There was a bit of good news last week. The U.S. Senate passed the Miscellaneous Tariff Bill (MTB), which will lower existing duties on a wide variety of products. The list includes 31 in sporting goods space with 18, including swim goggles and racquetball racquets that would be entirely duty-free going forward, and 13 other products that would have lowered duty rates, ranging from 4.7 percent on removable insoles to 0.7 percent on golf club heads. The SFIA, which pushed for tariff relief on industry products, says the MTB will create $16.5 million in duty relief annually when it goes into effect.
Citing robotics and 3-D printing as examples of the wave of the future, FDRA’s Andy Polk suggests China won’t easily relinquish its sourcing business and will instead focus on building factories of the future on its soil with automation a key focus.
“It’s about a sustainable and efficient supply chain for value,” says Mike McBreen, COO of Payless Shoesource, which is moving its corporate headquarters to Dallas from its longtime home in Topeka, KS. “We have to be really, really focused. How do you modernize the factory with people, processes, tool and culture?...With the advent of technology and the technical (factory) worker, the (factory) workforce has to be incredibly well-trained. We have to simplify the process at every step.”
Deckers Brands’ CEO and President Dave Powers told analysts that the company under COO David Lafitte has worked tirelessly to mitigate its tariff risk and improve margins by migrating contracted production for its various brands out of Mainland China where only one-third of the company’s footwear is currently produced. “…And that (percentage) will continue to come down as we’re still looking at opportunities to further migrate out of China.”
The maker of UGG, Teva and Hoka One One has mitigated possible FY19 tariff risk by landing some of its China-made products earlier than initially planned.

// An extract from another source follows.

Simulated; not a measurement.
{"formula": "KNa2BN2", "space_group": "I4/mmm", "property": "surface energy and band edges", "of": {"face": "(1 1 0)", "termination": "half a plane of Na, with KBN2 at 1.49 Å beneath it as cut"}, "method": {"name": "r²SCAN on a slab, with HSE06 for the band edges that are marked so", "program": "dft", "known_error": "In our tests on ten faces, ionisation energies were on average 0.4 eV off in HSE06 and 0.8 in r²SCAN, and up to 1.1 and 1.7 too low (MgO), and seven faces' affinities 0.3 and 0.4 eV off on average, and up to 0.9 and 1.2; the surface energy is untested."}, "notes": ["The band edges are the crystal's own, and leave out the face's states in the gap.", "The cut leaves half of one plane on each side, and a face that ends in a whole plane can have very different values.", "The slab is bare and stoichiometric. A learned potential (PET-OMat) chose its cut and starting positions, from which r²SCAN relaxed it, with its middle held. A reconstruction may have been missed.", "The remaining notes are on the crystal's structure and ground state.", "The gap in r²SCAN is typically 20 to 30% too narrow, by our tests."], "caution": "Some of these results are doubtful; see the notes after them.", "values": {"surface_energy_J_per_m2": 0.71, "ionisation_energy_eV": 1.89, "electron_affinity_eV": -0.57, "ionisation_energy_hse06_eV": 2.32, "electron_affinity_hse06_eV": -0.76, "gap_at_face_eV": 1.1, "empty_surface_states_below_conduction_bottom_eV": 1.36, "tensile_surface_stress_averaged_over_directions_N_per_m": -0.1, "outer_atoms_move_out_from_slab_middle_A": {"Na": -0.17}}, "structure": {"cell": {"a": 4.206, "c": 10.272}, "sites": [["K", "2a", 0, 0, 0], ["Na", "4d", 0, 0.5, 0.25], ["B", "2b", 0, 0, 0.5], ["N", "4e", 0, 0, 0.3691]], "relaxed_in": "r²SCAN", "starting_structure": "a calculated one from the Materials Project", "slab": {"atoms": 42, "thickness_A": 20.8, "surface_cell": {"a": 5.95, "b": 5.93, "gamma": 120.1}}}, "ground_state": {"method": "r²SCAN", "program": "dft", "energy_above_hull_meV_per_atom": 0, "magnetic_order": "none"}, "notes_on_the_results": {"notes": ["The lowest of the face's empty states lies only 0.79 eV under the vacuum level, and so may reach well outside the face.", "The cut breaks 13.1 Na–N (2.43 Å) bonds per nm², besides 13.1 K–N (3.26 Å), 13.1 K–Na (3.32 Å) and 13.1 Na–B (3.32 Å) contacts, for the two new faces together."]}, "run_times": {"this_property": ["The learned potential PET-OMat, first guess at the structure, which DFT may not use (6 atoms): 11 s on 4 vCPUs (AMD EPYC).", "The learned potential PET-OMat, screening and relaxations of candidate slabs, 3 runs (at most 128 atoms): from 64 s (1 face) to 4.6 min (13 faces) on 16 vCPUs, summing to 6.8 min.", "r²SCAN relaxation in a fixed cell, 6 runs (cell with vacuum): from 11 s (30 atoms, 9 k-points, 6 steps) to 39 s (96 atoms, 4 k-points, 6 steps) on 16 vCPUs, summing to 2.3 min.", "r²SCAN single point, 7 runs (cell with vacuum): from 15 s (60 atoms, 4 k-points) to 30 s (72 atoms, 12 k-points) on 16 vCPUs (AMD EPYC), summing to 2.4 min.", "r²SCAN single point, 5 runs: from 6 s (6 atoms, 144 k-points) to 28 s (30 atoms, 16 k-points, cell with vacuum) on 4 vCPUs (AMD EPYC), summing to 70 s.", "r²SCAN single point with band energies, 3 runs (cell with vacuum): from 33 s (42 atoms, 16 k-points, bands at 38 k-points) to 65 s (96 atoms, 6 k-points, bands at 14 k-points) on 16 vCPUs (AMD EPYC), summing to 2.7 min.", "r²SCAN single point with band energies, 2 runs (6 atoms, bands at 1 k-point): 5 s (147 k-points) and 5 s (75 k-points) on 4 vCPUs (AMD EPYC).", "HSE06 single point with band energies (6 atoms, 147 k-points, bands at 1 k-point): 8 s on 16 vCPUs (AMD EPYC).", "HSE06 single point, 3 runs (cell with vacuum): from 31 s (30 atoms, 9 k-points) to 95 s (60 atoms, 4 k-points) on 16 vCPUs (AMD EPYC), summing to 3.4 min.", "Together these used 4.8 vCPU-hours.", "These runs were for 3 cuts of its faces together."]}}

Columbia Sportswear CEO Tim Boyle confirmed to analysts that less than 20 percent of the Portland, OR company’s total imported value in FY17 originated in China and since a “high percentage” of Fall 2018 products will be shipped in the coming weeks, any new tariff levies would only be felt in future years.
Columbia does face higher costs for some of its accessories due to “immaterial cost increases” related to construction and fixturing tied to steel and aluminum tariffs. “That said,” added Boyle, “the escalating global trade battles have the potential to be very disruptive to our business as well as our vendors, our customers and to many of the countries where we do business, including the United States.”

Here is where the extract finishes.